At Seifert Sites, pricing runs $175 to $250 per page depending on the plan, with $50 per month for ongoing updates. A 4-page Growth site lands around $850 to $1,250 total. You get a custom design, real conversion thinking, and direct communication throughout. Not a template, not a hand-off to a junior developer.

Agencies: $5,000 to $50,000+

Agencies come with account managers, strategy decks, and layered teams. For some businesses that overhead is worth it. For most small local businesses, you are paying for a lot of process that does not improve the output.

If you are a local service business, gym, restaurant, or coach, you rarely need a $20,000 website. You need a $1,000 to $2,500 site built well with a clear strategy behind it.

What affects the price the most

Page count is the biggest driver. More pages means more design time, more content, and more development. After that, custom functionality (booking systems, integrations, e-commerce) adds cost. Rushed timelines and unclear briefs add cost too, because they eat time.

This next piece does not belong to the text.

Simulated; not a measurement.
{"material": "Pnnm CrB₄(100) on Fm-3m TiC(100)", "family": "joints between two conductors", "design": {"substrate": "TiC", "film": "CrB4", "fit": 1}, "method": "One abrupt interface between two stoichiometric slabs in vacuum, at 0 K, with the film strained to the substrate. Indices are on the axes of each space group's standard setting. Each crystal was relaxed beforehand in r²SCAN+rVV10 in VASP. The learned potential PET-MAD ranked its faces and endings, and with D3 chose the arrangement, and but for magnetic metals and some other magnets set the film's thinning and inner displacements and each slab's far face, which DFT holds as they are. r²SCAN+rVV10 in our DFT code (PAW, 480 eV, dipole correction) relaxed up to 6 Å on each side of the interface, and the same atoms of each slab alone, for up to three pairs of endings. The values are those of the pair with the highest work of separation less the cost of its two cuts, which is the potential's less what the bare slabs gain in DFT.", "check_against_measurements": {"summary": "The works were compared with published values for 30 pairs. The 6 pairs of solid elements, whose values rest on estimated surface energies, were 0.27 J/m² off (root mean square), but the 24 of a metal on a carbide, nitride or boride, mostly measured as liquid drops and then raised by 28% (the median by which the solid metals' calculated surface energies exceed their liquids' measured surface tensions), were 1.3 J/m² too high on average, and their differences hardly beat predicting none (1.15 against 1.26 J/m²). The work functions of 41 faces, nearly all of elements, were 0.31 eV off, and 0.11 eV too low on average. Works between other compounds, and the distance, are unchecked. About a fifth of the library was added after this comparison: most of its magnets, ordered alloys and semimetals, every crystal of over 24 atoms, and those with Pr, Nd or a noble gas.", "properties": {"work of separation": {"bar": "missed, with an error in a change of 1.18 J/m², against a bar of 0.45 and 1.44 for predicting no change", "least_change_taken_as_resolved": "1.45 J/m²"}, "contact potential": {"bar": "missed, with an error in a change of 0.41 eV, against a bar of 0.30 and 0.82 for predicting no change", "least_change_taken_as_resolved": "0.45 eV"}}}, "warnings": ["Nothing tests how far the two crystals would react in time, or whether this interface could be grown. Other faces, endings or oxygen contents can give very different values."], "caution": "Some of these results are doubtful; see the notes after them.", "substrate": {"formula": "TiC", "space_group": "Fm-3m", "lattice_lengths_A": [4.326, 4.326, 4.326], "face": "(100)", "cells_in_the_ending": 1, "outer_planes_before_relaxing": "TiC, TiC at 2.2 Å", "on_the_relaxed_bare_face": "each element's outermost atom lies at a depth of 0.0 Å for C and 0.1 Å for Ti", "bare_work_function_eV": 4.6}, "film": {"formula": "CrB4", "space_group": "Pnnm", "lattice_lengths_A": [4.706, 5.452, 2.845], "face": "(100)", "cells_in_the_ending": 1, "outer_planes_before_relaxing": "B, B at 0.5 Å, Cr at 1.3 Å, B₂ at 2.2 Å (the cut goes through a plane of B₃, and leaves it partly filled, with B)", "on_the_relaxed_bare_face": "each element's outermost atom lies at a depth of 0.0 Å for B and 0.9 Å for Cr", "note": "The lattice lengths are the unstrained crystal's, and the bare levels the strained film's.", "bare_work_function_eV": 4.86}, "fit": "5 cells of CrB₄(100) on 8 of TiC(100), with [01-1] along [011], in 74.9 Å² and 221 atoms; the film is strained by +0.4% and −3.8% in the plane and +0.7% along its normal", "values": {"work_of_separation_J_per_m2": 2.95, "shortest_distance_across_A": 1.49, "contact_potential_eV": 0.26}, "standard_errors": {"work_of_separation_J_per_m2": 0.17, "contact_potential_eV": 0.5, "shortest_distance_across_A": 0.19}, "definitions": {"work_of_separation_J_per_m2": "The energy to part the interface into two relaxed slabs, with the film still strained.", "shortest_distance_across_A": "The shortest distance between an atom of the substrate and one of the film.", "contact_potential_eV": "The film's work function less the substrate's, on the bare faces that join.", "standard_errors": "Rough allowances for tied endings, a field in a slab, charge in r²SCAN's bands or a semimetal's gap on the k-mesh. They aren't statistical, and leave out the method's own error."}, "search": ["the learned potential PET-MAD, with D3's dispersion, relaxed 30 placings of 3 pairs of endings, and has a work of separation of 3.54 J/m² for this one", "TiC ends, before relaxing and in one cell of its face, in TiC, TiC at 2.2 Å", "CrB₄ ends, before relaxing and in one cell of its face, in B, B at 0.5 Å, Cr at 1.3 Å, B₂ at 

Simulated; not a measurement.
{"material": "RhGe on O-terminated diamond(111)", "family": "contacts to diamond", "design": {"semiconductor": "diamond", "face": "(111)", "contact": "RhGe", "termination": "O"}, "name": "RhGe on O-terminated diamond(111)", "semiconductor": "diamond", "semiconductor_face": "(111)", "contact": "RhGe", "contact_structure": "MnP type", "contact_space_group": "Pnma", "spin": "none, so any magnetic order is left out", "terminating_element": "O", "segregated_element": null, "method": "Periodic cells of alternating semiconductor and contact, each with two interfaces and its own orientation of the contact, which takes the strain. The learned potential PET-MAD chose each cell's endings and arrangement. Our DFT code then relaxed all but the semiconductor's middle in r²SCAN (PAW, 480 eV). A barrier joins r²SCAN's Fermi level to the bulk's HSE06 band edges through the electrostatic potential in that middle, with spin–orbit coupling in the valence edge. It and the interface energy are means of the cell's two interfaces. The interface energy is against the bulk semiconductor and the strained contact, whose strain energy is the learned potential's, at the chemical potentials given, which are in the middle of any range that is left free, and against the pure element for any added atoms. That with no reservoir has each cell at the potentials that favour it least, of those that the two crystals allow. A relaxation has settled once its forces are under 0.12 eV/Å and the next step promises under 0.03 eV, or once they are under 0.35 eV/Å and two steps have gained under 0.03 eV.", "check_against_measurements": {"summary": "This method failed its comparison with measurements on such contacts. Against published hole barriers of 38 contacts on bare or terminated diamond, it was 0.62 eV off (root mean square), and 0.31 eV too high on average. The difference between two contacts or terminations was 0.66 eV off, which ties with the 0.67 eV of predicting none. Compounds and interface energies are unchecked. That comparison came before terminated faces were made to keep their order, and a rerun of most of those cases was no better. The calculated gap is 5.30 eV, against a measured 5.47 (as quoted by Baumann and Nemanich, Journal of Applied Physics 83, 2072, 1998). So these values are this method's, and aren't known to be a real contact's.", "properties": {}}, "notes": ["with one cell, the barrier is that of the arrangement found, and another search could give a different one", "the interface energy includes the added atoms' binding, against their own gas or crystal, so it can be negative", "every interface is clean and at 0 K; the search lets the outer 3 to 4 Å of each crystal mix, which for a reactive metal can take up most or all of the contact, as that may be only 11 Å thick", "the search is short and can miss the lowest arrangement, and the barriers have no image lowering or band bending", "the k-mesh is shifted to leave out the zone's centre, so states at a band's very edge aren't sampled; a negative barrier means that the Fermi level lies in the band, and its size is rough", "VASP supplied the band edges' small steps from the k-mesh to the true extrema, and the spin–orbit shift", "each face has one terminating atom for each of its outer atoms, and the search favoured arrangements that keep that layer on it under the contact"], "caution": "Some of these results are doubtful; see the notes after them.", "electron_barrier_eV": 4.09, "hole_barrier_eV": 1.21, "hse06_band_gap_eV": 5.3, "interface_energy_J_per_m2": -2.15, "interface_energy_with_no_reservoir_J_per_m2": -1.69, "values_are": "means over the cells", "cells_without_a_result": 0, "barrier_standard_error_eV": 0.52, "barrier_standard_error_is": "from the 0.52 eV by which such a contact's cells usually scatter", "chemical_potentials_against_the_elements_eV": {"C": 0.0, "Rh": -0.56, "Ge": -0.56}, "cells": [{"contact_face": "(001)", "contact_strains_percent": [2.0, 0.2], "area_angstrom2": 38.4, "formula": "C154Ge20O14Rh16", "electron_barrier_eV": 4.09, "hole_barrier_eV": 1.21, "interface_energy_J_per_m2": -2.15, "k_mesh": [6, 6, 1], "largest_force_eV_per_angstrom": 0.324, "relaxation_settled": true, "thickest_mixed_layer_angstrom": 0.0, "contact_atoms": 36, "contact_atoms_over_3.6_angstrom_from_the_semiconductors": 28, "structure_from_the_learned_potential": {"lattice_angstrom": [[-1.259, 6.541, 0.0], [-5.035, -4.361, 0.0], [1.261, 4.744, 39.429]], "species": ["Ge", "Ge", "Rh", "Rh", "Rh", "Rh", "Ge", "Ge", "Ge", "Ge", "O", "O", "O", "O", "O", "O", "O", "C", "C", "C", "C", "C", "C", "C", "C", "C", "C", "C", "C", "C", "C", "C", "C", "C", "C", "C", "C", "C", "C", "C", "C", "C", "C", "C", "C", "C", "C", "C", "C", "C", "C", "C", "C", "C", "C", "C", "C", "C", "C", "C", "C", "C", "C", "C", "C", "C", "C", "C", "C", "C", "C", "C", "C", "C", "C", "C", "C", "C", "C", "C", "C", "C", "C", "C", "C", "C", "C", "C", "C", "C", "C", "C", "C", "C", "C", "C", "C", "C", "C", "C", "C", "C", "C", "C", "C", "C", "C", "C", "C", "C", "C", "C", "C", "C", "C", "C", "C", "C", "C", "C", "C", "C", "C", "C", "C", "C", "C", "C", "C", "C", "C", "C", "C", "C", "C", "C", "C", "C", "C", "C", "C", "C", "C", "C", "C", "C", "C", "C", "C", "C", "C", "C", "C", "C", "C", "C", "C", "C", "C", "C", "C", "C", "C", "C", "C", "C", "C", "C", "C", "C", "C", "O", "O", "O", "O", "O", "O", "O", "Ge", "Ge", "Ge", "Ge", "Rh", "Rh", "Rh", "Rh", "Ge", "Ge", "Ge", "Ge", "Rh", "Rh", "Rh", "Rh", "Ge", "Ge", "Ge", "Ge", "Rh", "Rh", "Rh", "Rh", "Ge", "Ge"], "cartesian_positions_angstrom": [[-2.962, 4.483, -16.133], [-5.534, 2.428, -16.066], [-5.658, 0.036, -15.105], [-3.184, 2.161, -14.991], [-1.352, -0.047, -14.81], [-3.74, -2.014, -14.794], [-0.987, 2.149, -13.72], [-3.552, 0.107, -13.322], [-1.385, 5.27, -12.99], [-3.982, 3.475, -12.928], [-5.05, 0.015, -11.987], [-1.309, 2.227, -11.969], [-2.566, 4.333, -11.941], [-2.443, -0.019, -11.927], [-4.994, -4.264, -11.912], [-3.78, 2.083, -11.881], [-3.816, -2.133, -11.868], [-1.249, 2.184, -10.587], [-5.023, 0.006, -10.55], [-2.522, 0.004, -10.545], [-2.528, 4.358, -10.506], [0.004, 0.011, -10.527], [-3.777, 2.175, -10.498], [-3.772, -2.18, -10.495], [-5.032, -1.447, -10.028], [-1.259, 0.729, -10.031], [-1.252, 5.092, -10.032], [-2.516, 2.904, -10.012], [-3.775, 0.728, -10.01], [-2.519, -1.447, -9.991], [-5.036, 2.906, -9.98], [-2.51, 2.911, -8.469], [-5.037, -1.448, -8.483], [-1.258, 5.089, -8.483], [-1.254, 0.73, -8.487], [-2.514, -1.452, -8.463], [-3.774, 0.72, -8.473], [-5.034, 2.904, -8.457], [-1.252, 3.639, -7.958], [-1.257, -0.726, -7.964], [-5.036, -2.9, -7.955], [-3.776, -0.729, -7.953], [-5.033, 1.446, -7.955], [-2.511, 1.452, -7.962], [-3.774, 3.636, -7.95], [-5.034, -2.907, -6.415], [-3.777, -0.723, -6.414], [-1.26, 3.635, -6.417], [-2.515, 1.456, -6.419], [-1.255, -0.723, -6.423], [-3.775, 3.631, -6.415], [-5.034, 1.456, -6.418], [-1.256, 2.182, -5.907], [-5.038, 0.004, -5.903], [-3.774, 2.179, -5.905], [0.002, 0.0, -5.901], [-3.774, -2.178, -5.907], [-2.514, 0.003, -5.906], [-2.518, 4.363, -5.905], [-3.776, 2.182, -4.366], [-1.256, 2.182, -4.367], [-5.037, -0.001, -4.361], [-3.777, -2.177, -4.366], [-5.04, -4.358, -4.359], [-2.522, 0.001, -4.362], [-2.514, 4.362, -4.362], [-5.035, -1.453, -3.851], [-1.256, 5.09, -3.849], [-3.78, 0.731, -3.852], [-5.036, 2.909, -3.855], [-1.263, 0.73, -3.851], [-2.516, 2.905, -3.853], [-2.516, -1.455, -3.852], [-5.036, -1.454, -2.313], [-1.259, 5.088, -2.313], [-3.777, 0.727, -2.313], [-5.036, 2.907, -2.313], [-1.259, 0.727, -2.313], [-2.518, 2.907, -2.313], [-2.518, -1.454, -2.313], [-3.777, -0.727, -1.799], [-5.036, 1.454, -1.799], [-2.518, 1.454, -1.799], [-3.777, 3.634, -1.799], [-5.036, -2.907, -1.799], [-1.259, 3.634, -1.799], [-1.259, -0.727, -1.799], [-3.777, -0.727, -0.257], [-5.036, 1.454, -0.257], [-2.518, 1.454, -0.257], [-3.777, 3.634, -0.257], [-5.036, -2.907, -0.257], [-1.259, 3.634, -0.257], [-1.259, -0.727, -0.257], [-2.518, 0.0, 0.257], [-3.777, 2.18, 0.257], [-1.259, 2.18, 0.257], [-2.518, 4.361, 0.257], [-3.777, -2.18, 0.257], [-5.036, 0.0, 0.257], [-1.259, 6.541, 0.257], [-2.518, 0.0, 1.799], [-3.777, 2.18, 1.799], [-1.259, 2.18, 1.799], [-2.518, 4.361, 1.799], [-3.777, -2.18, 1.799], [-5.036, 0.0, 1.799], [-1.259, 6.541, 1.799], [-1.259, 0.727, 2.313], [-2.518, 2.907, 2.313], [-5.036, -1.454, 2.313], [-1.259, 5.088, 2.313], [-2.518, -1.454, 2.313], [-3.777, 0.727, 2.313], [-5.036, 2.907, 2.313], [-1.26, 0.726, 3.852], [-2.519, 2.907, 3.853], [-5.038, -1.453, 3.852], [-1.262, 5.088, 3.852], [-2.52, -1.453, 3.852], [-3.778, 0.727, 3.852], [-5.036, 2.906, 3.851], [-3.778, 3.634, 4.363], [-5.035, -2.907, 4.36], [-1.261, -0.727, 4.365], [-5.038, 1.452, 4.362], [-3.779, -0.727, 4.363], [-1.26, 3.635, 4.363], [-2.518, 1.453, 4.364], [-1.264, -0.724, 5.906], [-3.781, 3.63, 5.904], [-5.039, -2.905, 5.9], [-5.04, 1.454, 5.904], [-2.522, 1.455, 5.906], [-3.781, -0.726, 5.905], [-1.263, 3.634, 5.904], [-2.523, 4.361, 6.412], [-3.782, 2.176, 6.42], [-1.261, 2.182, 6.416], [-2.523, 0.001, 6.418], [-3.78, -2.182, 6.415], [-5.039, -0.001, 6.417], [-6.297, 2.184, 6.416], [-2.524, 4.361, 7.948], [-1.263, 2.182, 7.955], [-3.782, 2.18, 7.962], [-3.78, -2.18, 7.957], [-2.521, -0.0, 7.959], [-5.041, -4.358, 7.956], [-5.036, -0.003, 7.957], [-1.263, 5.088, 8.46], [-2.524, 2.908, 8.467], [-1.263, 0.735, 8.473], [-5.041, 2.91, 8.476], [-2.525, -1.453, 8.472], [-5.035, -1.458, 8.478], [-3.778, 0.721, 8.48], [-1.264, 5.091, 9.982], [-2.52, 2.905, 9.994], [-1.264, 0.729, 10.012], [-2.526, -1.45, 10.012], [-5.039, -1.456, 10.025], [-5.038, 2.908, 10.026], [-3.781, 0.726, 10.027], [-1.262, -0.72, 10.497], [-1.265, 3.635, 10.489], [-3.767, 3.64, 10.507], [-5.044, 1.447, 10.522], [-5.046, -2.913, 10.542], [-2.518, 1.454, 10.543], [-3.787, -0.729, 10.59], [-1.222, 3.589, 11.864], [-1.262, -0.627, 11.88], [-5.074, 1.355, 11.909], [-2.592, 1.481, 11.925], [-3.733, 3.664, 11.942], [-3.728, -0.774, 11.971], [-5.014, -2.913, 11.979], [-2.316, 4.522, 12.922], [-4.915, 2.728, 12.985], [-1.482, 1.36, 13.32], [-4.037, -0.695, 13.722], [-1.291, 3.487, 14.792], [-3.684, 1.512, 14.806], [-1.842, -0.683, 14.994], [-4.415, -2.932, 15.097], [-5.792, 1.22, 16.068], [-3.33, 3.525, 16.128], [-5.522, -1.62, 17.021], [-2.983, 0.578, 16.962], [-3.148, -1.757, 17.835], [-0.646, 0.361, 17.784], [-2.546, 2.559, 18.434], [-5.015, 0.4, 18.406], [-4.932, 2.785, 19.269], [-2.387, 4.974, 19.294], [-3.875, -0.938, 20.16], [-1.385, 1.236, 20.132], [-1.225, 3.652, 20.993], [-3.79, 1.45, 21.023], [-4.404, -2.934, 21.588], [-1.866, -0.687, 21.64], [-3.288, 3.471, 22.406], [-5.825, 1.273, 22.466]]}, "structure_relaxed_in_r2scan": {"lattice_angstrom": [[-1.259, 6.541, 0.0], [-5.035, -4.361, 0.0], [1.317, 4.812, 39.445]], "species": ["Ge", "Ge", "Rh", "Rh", "Rh", "Rh", "Ge", "Ge", "Ge", "Ge", "O", "O", "O", "O", "O", "O", "O", "C", "C", "C", "C", "C", "C", "C", "C", "C", "C", "C", "C", "C", "C", "C", "C", "C", "C", "C", "C", "C", "C", "C", "C", "C", "C", "C", "C", "C", "C", "C", "C", "C", "C", "C", "C", "C", "C", "C", "C", "C", "C", "C", "C", "C", "C", "C", "C", "C", "C", "C", "C", "C", "C", "C", "C", "C", "C", "C", "C", "C", "C", "C", "C", "C", "C", "C", "C", "C", "C", "C", "C",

The clearer you are about what you need when you start, the more efficient the process is and the lower the final bill.

The question worth asking

Instead of “what is the cheapest option,” ask: what does a weak site cost me in lost leads, lower close rates, and missed referrals? For most small businesses that number is higher than the cost of a good site.

A $1,200 site that earns trust and converts visitors pays for itself quickly. A $15/month Wix site that looks like a template might technically exist, but it is not working hard for you.